At the moment, using the old UNFCCCApiReader class requires running the scripts on Azure (or other places which aren't blocked by the UNFCCC API) or using a hack with a cookie extracted from a running web browser. However, both methods could stop working at any point. Probably, getting the data out of the API will forever be a manual or otherwise bespoke process, and most users should just use the ZenodoReader. The downside is of course that it can only return the data from the latest version of the data package on zenodo. We have updated this data package approximately twice a year in the past.

@danielhuppmann You probably want to depend on unfccc-di-api >= 4.0.0 and use the ZenodoReader class. If you still want to support filtering by gases, you'll have to do the filtering in pyam or provide a patch. We only used that as a performance enhancement with the API, but with zenodo, it is faster to retrieve all gases and then filter in pandas.

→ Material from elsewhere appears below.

change from 2.56 to 3.41 nm⁻² (exothermic if negative) equals -2.9 eV and its ΔE<sub>rxn</sub> per additional molecule for a coverage change from 3.41 to 5.11 nm⁻² (exothermic if negative) equals -2.4 eV. the gas-phase ligand exchange SiH2I2 + AlH3 → SiH3I + AlH2I was studied in CCSD(T)//ωB97X-D3(BJ) (remark: not checked against measurements; its basis overbinds saddles with such heavy atoms, so the barrier is probably too low), where its ΔH‡ (298 K, singlet path, vs. separated reactants) equals 1.1 kJ mol⁻¹. Within RPBE on r2SCAN geometries, the CTB on (112) in V (Im-3m, cubic) (after sliding sideways from the ideal structure, under 3% tensile strain along the plane's normal, counting the work against that constant stress) (remark: not checked against measurements) is found to have a planar fault energy of 209 mJ/m². rutile TiO2 with 2 La for Ti and 1 W for Ti in 8 formula units (lowest arrangement found, stress-free, space group P1, the ideal rutile cell's axes a ≤ b) was studied in PBEsol (remark: not checked against measurements; the rutile cell is partly reconstructed), where its lattice parameter a equals 5.014 Å, its b-axis lattice constant equals 5.064 Å, its c-axis lattice constant equals 3.240 Å, its formula unit volume V<sub>fu</sub> equals 39.64 Å3 and its largest deviation of α, β or γ from 90° equals 11.7 deg. Within optB88-vdW//rev-vdW-DF2, the reaction Si(CH3)3(N(C(CH3)(NCH(CH3)2))(CH(CH3)2))* → iPr-amd* + Si(CH3)3* on Co(0001) (iPr-amd: N,N'-diisopropylacetamidinate) (remark: not checked against measurements) is found to have an energy of reaction with all species adsorbed separately of -0.91 eV.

joAschauer commented 11 months ago

Hi there, I recently had success to download NIR and CRF files from UNFCCC with requests by altering the User-Agent headers in requests.get() calls:

with requests.get(
            download_url, stream=True, headers={"User-Agent": UserAgent().random}
        ) as r:
    ...

I used UserAgent().random from https://pypi.org/project/fake-useragent/

Have you tried this already for the api @mikapfl?

JGuetschow commented 11 months ago

I do something similar for downloading BUR / NC / CRF submissions in the UNFCCC_non-AnnexI_data repository. There, I connect to the server using selenium and then reuse the cookies for requests. That works most of the time, but not always such that I also need a check if I got the data or just the error page and in the latter case repeat the process. Does your approach work every time?

mikapfl commented 11 months ago

Hi @joAschauer that actually makes it possible to run our test suite again on github (and probably generally run things on Azure), but unfortunately, it is not enough to run this in other non-Microsoft networks. But being able to run it on Azure again is super useful and definitely easier than the Selenium route, thanks!

Se it working in action in this PR: https://github.com/pik-primap/unfccc_di_api/pull/88

joAschauer commented 11 months ago

Cool, happy to hear that 🙂

Does your approach work every time?

@JGuetschow, my approach does also not work every single time and I had to apply the same procedure with retries as you described. @mikapfl maybe this is the reason why tests fail locally in #88. Did you try to run the tests several times?

mikapfl commented 11 months ago

Yeah, the local tests fail every time.

joAschauer commented 4 months ago

Here is a proof of concept to collect the latest data from the UNFCCC website via github actions: https://github.com/joAschauer/unfccc_di_github_action_download

mikapfl commented 4 months ago

@joAschauer Nice, thanks! I'll have a look to see if we can automate some of the manual stuff we are doing currently to produce data packages for zenodo.

mikapfl commented 4 months ago

I added a new issue #109 to track this.